In a separate terminal, port-forward the ingress gateway:

kubectl -n istio-system port-forward svc/istio-ingressgateway 8080:80

Download the proto file and a sample input:

curl -sO https://raw.githubusercontent.com/iter8-tools/docs/v0.15.2/samples/modelmesh-serving/kserve.proto
curl -sO https://raw.githubusercontent.com/iter8-tools/docs/v0.15.2/samples/modelmesh-serving/grpc_input.json

Send inference requests:

cat grpc_input.json | \
grpcurl -vv -plaintext -proto kserve.proto -d @ \
-authority wisdom.modelmesh-serving \
localhost:8080 inference.GRPCInferenceService.ModelInfer \
| grep -e app-version

Or, to send a request with header traffic: test:

cat grpc_input.json | \
grpcurl -vv -plaintext -proto kserve.proto -d @ \
-H 'traffic: test' \
-authority wisdom.modelmesh-serving \
localhost:8080 inference.GRPCInferenceService.ModelInfer \
| grep -e app-version

Note that the model version responding to each inference request is noted in the response header app-version.
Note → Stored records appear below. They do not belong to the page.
First-principles data

Within GGA-PBEsol, BaCd2PtSi (barium cadmium platinum silicide) (space group I4mm) is found to have a volume of 23 Å³ per atom.
Within PET-MAD-S 1.6+D3(BJ) (machine-learned potential), H5NI2 (space group Imm2) is found to have a volume of 19 Å³ per atom.
intermetallic WRu3Ga2 (space group P4/mmm) was studied in GGA-PBEsol, where its volume equals 14 Å³ per atom.
layered antiperovskite Li7O2Br3 (space group I4/mmm) was studied in vdW-DF3-opt1, where its volume equals 14 Å³ per atom. Experiment gives Li7O2Br3 (I4/mmm) a volume of 14.66 Å³/atom (diffraction).
Within GGA-PBEsol, intermetallic Fe2CoSn3 (space group Cmmm) is found to have a volume of 17 Å³ per atom.
Nb2CoNi3Si4 (niobium cobalt nickel silicide) (space group C222) was studied in SevenNet-0 (machine-learned potential), where its volume equals 13 Å³ per atom.
W3TiC4 (space group Pmm2) was studied in GGA-PBEsol, where its volume equals 10 Å³ per atom.
Li2CsI3 (space group P-4m2) (at 4 GPa) was studied in r²SCAN, where its volume equals 32 Å³ per atom.
MgCu2SiS2TeSe (space group P1) was studied in GGA-PBEsol, where its volume equals 21 Å³ per atom.
CuAgAl2Se2Te2 (space group P1) was studied in r²SCAN, where its volume equals 26 Å³ per atom.
Tl3SbS3 (space group R3m) was studied in PET-OMat-S (machine-learned potential), where its volume equals 30 Å³ per atom.
InB3Sb2As2 (space group Amm2) was studied in optB88-vdW, where its volume equals 20 Å³ per atom.
ZrNbSb (zirconium niobium antimonide) (space group I4/mmm) (+1% equibiaxial strain in (100)) was studied in GGA-PBEsol, where its volume equals 21 Å³ per atom.
Ca3AgMg2 (space group P4/mmm) was studied in HSE, where its volume equals 30 Å³ per atom.
NaAg2Cl3 (sodium silver chloride) (space group I4/mmm) was studied in r2SCAN+D3(BJ), where its volume equals 21 Å³ per atom.
NaFeS3 (space group R-3) was studied in GGA-PBEsol, where its volume equals 19 Å³ per atom.
Mg6ZnAl (space group Pm-3) was studied in MS-PBEl, where its volume equals 21 Å³ per atom.
Within HSE, TaVGe (tantalum vanadium germanide) (space group P4/nmm) is found to have a volume of 15 Å³ per atom.
Pd (space group R-3m) was studied in MEAM (force field), where its volume equals 15 Å³ per atom. As measured, Pd (Fm-3m) has a volume of 14.71 Å³/atom (diffraction).
TlInBi2S4 (space group R-3m) (1 + 1 superlattice) was studied in DFT-LDA, where its volume equals 25 Å³ per atom.
Sn4CdSeTe4 (space group R3m) was studied in HSE12, where its volume equals 31 Å³ per atom.
intermetallic FeCd2 (space group Cmcm) was studied in SevenNet-0 (machine-learned potential), where its volume equals 18 Å³ per atom.
Within PBE0+SOC, HgTl2PbCl4 (mercury thallium lead chloride) (space group C2/m) is found to have a volume of 33 Å³ per atom.
ordered Sc0.75In0.25N (space group Cmmm) (+4.5% equibiaxial strain in (001)) was studied in DFT-LDA, where its volume equals 12 Å³ per atom.
intermetallic Ru5Ag3 (space group Amm2) was studied in r²SCAN, where its volume equals 15 Å³ per atom.
Within HSE, intermetallic Cu6InSn (space group P-6m2) is found to have a volume of 14 Å³ per atom.
LaHfNbO6 (lanthanum hafnium niobium oxide) (space group P-31c) was studied in r²SCAN, where its volume equals 14 Å³ per atom.
Within mBEEF, intermetallic TiNb2Al2 (space group P4/mbm) is found to have a volume of 17 Å³ per atom.
Within r²SCAN, ordered In0.5Ga0.5P0.25Sb0.75 (space group P3m1) (+1.6% uniaxial strain parallel to [0001]) is found to have a volume of 30 Å³ per atom.
ordered Cd0.25Hg0.75O (space group Pm-3m) was studied in r²SCAN, where its volume equals 14 Å³ per atom.
Within r²SCAN, intermetallic NbPt2Al3 (space group P4/mmm) is found to have a volume of 15 Å³ per atom.
Within PET-OMAD-S (machine-learned potential), ordered Sr0.25Ca0.75AuSb (space group Fmm2) is found to have a volume of 25 Å³ per atom.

In the requests above, we display only this header.

Deploy candidate¶

Deploy a candidate model using a second InferenceService:

cat <<EOF | kubectl apply -f -
apiVersion: "serving.kserve.io/v1beta1"
kind: "InferenceService"
metadata:
  name: wisdom-1
  labels:
    app.kubernetes.io/name: wisdom
    app.kubernetes.io/version: v1
    iter8.tools/watch: "true"
  annotations:
    serving.kserve.io/deploymentMode: ModelMesh
    serving.kserve.io/secretKey: localMinIO
spec:
  predictor:
    model:
      modelFormat:
        name: sklearn
      storageUri: s3://modelmesh-example-models/sklearn/mnist-svm.joblib
EOF

About the candidate InferenceService

In this tutorial, the model source (field spec.predictor.model.storageUri) is the same as for the primary version of the model. In a real example, this would be different.

Verify routing changes¶

The deployment of the candidate model triggers an automatic reconfiguration by Iter8. Inspect the VirtualService to see that the routing has been changed. Requests are now distributed between the primary and candidate:

kubectl get virtualservice wisdom -o yaml

You can send additional inference requests as described above. They will be handled by both versions of the model.

Promote candidate¶

Promoting the candidate involves redefining the primary version of the application and deleting the candidate version.

Redefine primary¶

cat <<EOF | kubectl replace -f -
apiVersion: "serving.kserve.io/v1beta1"
kind: "InferenceService"
metadata:
  name: wisdom-0
  labels:
    app.kubernetes.io/name: wisdom
    app.kubernetes.io/version: v1
    iter8.tools/watch: "true"
  annotations:
    serving.kserve.io/deploymentMode: ModelMesh
    serving.kserve.io/secretKey: localMinIO
spec:
  predictor:
    model:
      modelFormat:
        name: sklearn
      storageUri: s3://modelmesh-example-models/sklearn/mnist-svm.joblib
EOF

What is different?

The version label (app.kubernets.io/version) was updated. In a real world example, spec.predictor.model.storageUri would also be updated.

Delete candidate¶

Once the primary InferenceService has been redeployed, delete the candidate:

kubectl delete inferenceservice wisdom-1

Verify routing changes¶

Inspect the VirtualService to see that the it has been automatically reconfigured to send requests only to the primary.

Cleanup¶

If not already deleted, delete the candidate model:

kubectl delete isvc/wisdom-1

Delete routing:

cat <<EOF | helm template routing --repo https://iter8-tools.github.io/iter8 routing-actions --version 0.1.5 -f - | kubectl delete -f -
appType: kserve-modelmesh
appName: wisdom
action: initialize
strategy: canary
EOF

Delete primary:

kubectl delete isvc/wisdom-0

Uninstall Iter8 controller:

HelmKustomize

helm delete iter8

Namespace scopedCluster scoped

kubectl delete -k 'https://github.com/iter8-tools/iter8.git/kustomize/controller/namespaceScoped?ref=v0.17.1'

kubectl delete -k 'https://github.com/iter8-tools/iter8.git/kustomize/controller/clusterScoped?ref=v0.17.1'